Design a guitar talk box?

Thread Starter

robismod

Joined Sep 22, 2015
217
Built me a DIY talk box for electric guitar (ala Frampton, Joe Walsh, etc) but not terribly thrilled with it. Got to wondering about how to lose the tube that has to insert into mouth, and thought, is it possible to design a circuit that could reasonably mimic one? A Wah Wah pedal could be used to still affect the signal but in a way that the range of it could alter the sound more like a talk box sound. I know that it's pretty much impossible to get a sound and response to the depth of the human mouth, but I still wonder...anyone?
 

shortbus

Joined Sep 30, 2009
10,045
The "talk box" has to use the tube. It uses the volume of your mouth (not meaning sound level as volume) to make it work. Suppose it could be done mechanically using a cavity with a similar size and a motor driven diaphragm to change the volume of the cavity.
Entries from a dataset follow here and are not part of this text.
Estimates for ideal, clean interfaces

## ThOS(001) deposited on InSb(110)
ML-estimated r2SCAN+rVV10 results
work of separation per unit area: 0.25 J/m²

## RbSmS$_2$(10-14) deposited on KTbS$_2$(10-14)
ML-estimated r2SCAN+rVV10 results
work of separation per unit area: 0.95 J/m²

## Cmcm CrB(021) on Pm-3m NdCd(111)
ML-estimated r2SCAN+rVV10 results
work of separation per unit area: 3.47 J/m²

## Rb$_2$Se$_3$(110) deposited on BaS$_3$(101)
ML-estimated r2SCAN+rVV10 results
work of separation per unit area: 0.56 J/m²

## Fm-3m LaS(100) on Fm-3m VH2(110)
ML-estimated r2SCAN+rVV10 results
work of separation per unit area: 1.43 J/m²

## Nb$_6$C$_5$(11-1) deposited on Tl(0001)
ML-estimated r2SCAN+rVV10 results
work of separation per unit area: 1.87 J/m²

## IrO$_2$(100) deposited on TiGe$_2$(010)
ML-estimated r2SCAN+rVV10 results
work of separation per unit area: 3.78 J/m²

## Ta$_2$Te$_3$(20-1) deposited on Mo$_2$C(010)
ML-estimated r2SCAN+rVV10 results
work of separation per unit area: 1.67 J/m²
Machine-learning estimates, not calculations

At the surrogate HSE06 level, interstitial Fe next to interstitial N in β-Si3N4 (remark: shallow levels aren't counted) shows a E(+1/0) − E_VBM of 1.89 eV.
At the ML-HSE06 level, B substituting for Ga paired with one Li atom in place of a host Ga atom at nearest-neighbour distance in zinc-blende GaP (remark: shallow levels aren't counted) shows a 0/-1 level, VBM-referenced of 0.17 eV.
Rough figures, taken from calculations and perturbed at random

{"compound": "rutile GeO2", "space_group": "P42/mnm", "system": "interstitial F (F_i) diffusion, 1+ charge state", "method": "approximate DFT (r2SCAN)", "migration energy barrier along the [1 -1 0] direction [eV]": 1.42}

Surrogate-model predictions

Compound	Theory	Remark	Result
K (110) in contact with Sc-terminated ScB2 (11−21)	ML-r²SCAN+rVV10	this method has passed no lab check, and failed one on pairs that react	separation work 0.57 J/m2
film of orthorhombic Sr3P4 (010) on orthorhombic FeP2 (101)	ML-r²SCAN+rVV10	-	ideal work of separation (W_sep) 1.29 J/m2
film of CsCl-type HoMg (110) on cubic V3Ge (110)	ML-r²SCAN+rVV10	-	ideal work of separation (W_sep) 3.1 J/m2
film of tetragonal Hf5Te4 (100) on orthorhombic Sr3P4 (010)	ML-r²SCAN+rVV10	this method failed a lab check: work of separation	ideal work of separation (W_sep) 0.68 J/m2
film of rhombohedral ZnSnF6 (01-12) on orthorhombic Rh2O3 (100)	ML-r²SCAN+rVV10	-	ideal work of separation (W_sep) 0.92 J/m2
Ca(001) on Al-ended Ti2AlN(0001) (211 MAX structure)	ML-r²SCAN+rVV10	this method has passed no lab check, and failed one on pairs that react	separation work 1.57 J/m2
Pm-3m Mg3NF3(100) on I4/mmm Ba3In2O6(001)	ML-r²SCAN+rVV10	-	ideal work of separation (W_sep) 2.07 J/m2
film of trigonal SnSe2 (0001) on scheelite-type CaZnF4 (112)	ML-r²SCAN+rVV10	-	ideal work of separation (W_sep) 0.3 J/m2
film of L12 Ni3Si (100) on α-W (100)	ML-r²SCAN+rVV10	-	ideal work of separation (W_sep) 5.43 J/m2
Ga (010) in contact with VSi2 (0001)	ML-r²SCAN+rVV10	this method has passed no lab check, and failed one on pairs that react	separation work 2.27 J/m2
Fm-3m Cu(111) on I4/mmm Tb2O2Te(103)	ML-r²SCAN+rVV10	this method failed a lab check: work of separation	ideal work of separation (W_sep) 1.4 J/m2
Os (0001) in contact with quartz-type GeO2 (0001)	ML-r²SCAN+rVV10	this method failed a lab check: a work of adhesion's change between two substrates	separation work 0.68 J/m2
film of tetragonal TiSb2 (112) on orthorhombic FeP2 (010)	ML-r²SCAN+rVV10	this method failed a lab check: work of separation	ideal work of separation (W_sep) 1.99 J/m2
film of orthorhombic V3B4 (001) on 6H SiC (10-10)	ML-r²SCAN+rVV10	this method failed a lab check: work of separation	ideal work of separation (W_sep) 5.01 J/m2
film of cubic NiMnSb (111) on monoclinic Cu2GeS3 (010)	ML-r²SCAN+rVV10	this method failed a lab check: work of separation	ideal work of separation (W_sep) 1.96 J/m2
film of cubic BaS (100) on stannite-type Cu2CdGeTe4 (001)	ML-r²SCAN+rVV10	-	ideal work of separation (W_sep) 0.67 J/m2
film of tetragonal Co2B (101) on face-centered cubic Ag (100)	ML-r²SCAN+rVV10	-	ideal work of separation (W_sep) 2.64 J/m2
film of cubic ScSe (100) on tetragonal NbP (001)	ML-r²SCAN+rVV10	-	ideal work of separation (W_sep) 2.06 J/m2
film of cubic HfN (100) on rhombohedral Ga3PO7 (11-20)	ML-r²SCAN+rVV10	this method failed a lab check: work of separation	ideal work of separation (W_sep) 3.35 J/m2
P-3m1 CaI2(0001) on F-43m SiC(110)	ML-r²SCAN+rVV10	-	ideal work of separation (W_sep) 0.23 J/m2
P6222 TaGe2(10-11) on P41212 TeO2(100)	ML-r²SCAN+rVV10	this method failed a lab check: work of separation	ideal work of separation (W_sep) 1.04 J/m2
film of chalcopyrite CuInTe2 (110) on trigonal Te (10-10)	ML-r²SCAN+rVV10	-	ideal work of separation (W_sep) 0.46 J/m2
film of cubic Laves phase LuIr2 (111) on β-Zr2N2S (0001)	ML-r²SCAN+rVV10	this method failed a lab check: work of separation	ideal work of separation (W_sep) 2.37 J/m2
film of hexagonal Ti (10-10) on monoclinic GdNbO4 (010)	ML-r²SCAN+rVV10	this method failed a lab check: work of separation	ideal work of separation (W_sep) 2.46 J/m2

Making it like a mechanical mouth. But don't think it would give near the same effect.
 

#12

Joined Nov 30, 2010
18,224
Complete fail. What you're saying is, "Look, I found the essence of what makes this work. I want to take that out and have the same results." That's like saying you want to take the variable resistor out of the wah-wah and get the same results. How about you take the blade out of your razor and the engine out of your car. Then you will get the same results...all 4 of them won't work.
 

Thread Starter

robismod

Joined Sep 22, 2015
217
Complete fail. What you're saying is, "Look, I found the essence of what makes this work. I want to take that out and have the same results." That's like saying you want to take the variable resistor out of the wah-wah and get the same results. How about you take the blade out of your razor and the engine out of your car. Then you will get the same results...all 4 of them won't work.
I understand what you're saying, but I still believe there is a way to mimic it, at least to some degree. Yes, I know how important the mouth part is, and I had been considering some way to build a small container-chamber and a moveable flap. I could see a linkage from the flap to a pedal that when used would vary the opening, simulating a mouth in a small way. (Yep, very odd looking I know but if it worked I could find a way to make it less unattractive haha) But then I started thinking the circuitry route.
I'm not trying to create the exact sound, but something similar to it. Since the Wah Wah pedal changes the sound in a way that approaches the talk box, why can't it take that same signal output and alter it more with the use of some variable components? What if I took an output of a Wah Wah pedal and routed it to another graphic EQ pedal that is set for a certain sound (think telephone speaker thin sound) and that EQ sound was brought into the sound, depending on the position of the Wah pedal? Even deeper, (my mind wonders yet again haha) what if a foot pedal was set atop a joystick that had at least four quadrants that when you rocked that pedal would send the signal towards different tone circuits (IC chips, etc.?) which would then change the original input tone?
I know I'm stretching, but that's what you guys do--you design/build new things. Electro Harmonix has a pedal with that in mind, and there are a couple of others (vocoders?) that try but I'm thinking someone out there has a better way, so I'm exploring. And challenging. I've seen a lot of great posts (answers) from some great electronics masters in forums like this. So I keep throwing out ideas...never know until you try...
 

AnalogKid

Joined Aug 1, 2013
11,055
Built me a DIY talk box for electric guitar (ala Frampton, Joe Walsh, etc) but not terribly thrilled with it. Got to wondering about how to lose the tube that has to insert into mouth, and thought, is it possible to design a circuit that could reasonably mimic one?
No. The spectrum shaping that happens between the vocal chords and the lips is too complex.
A Wah Wah pedal could be used to still affect the signal but in a way that the range of it could alter the sound more like a talk box sound. I know that it's pretty much impossible to get a sound and response to the depth of the human mouth, but I still wonder...anyone?
A 2-axis pedal can vary two parameters, such as the center frequency and bandwidth of one bandpass filter. But some of the filtering needed is phase-cancelling like a comb filter, and the multiple filters at work don't all change at the same time for the same reason for each vowel.

A DSP (digital signal processing) wiz probably could approximate what you want in a year of coding and tuning, but with one pedal it still will have only one or two variables where many more are needed.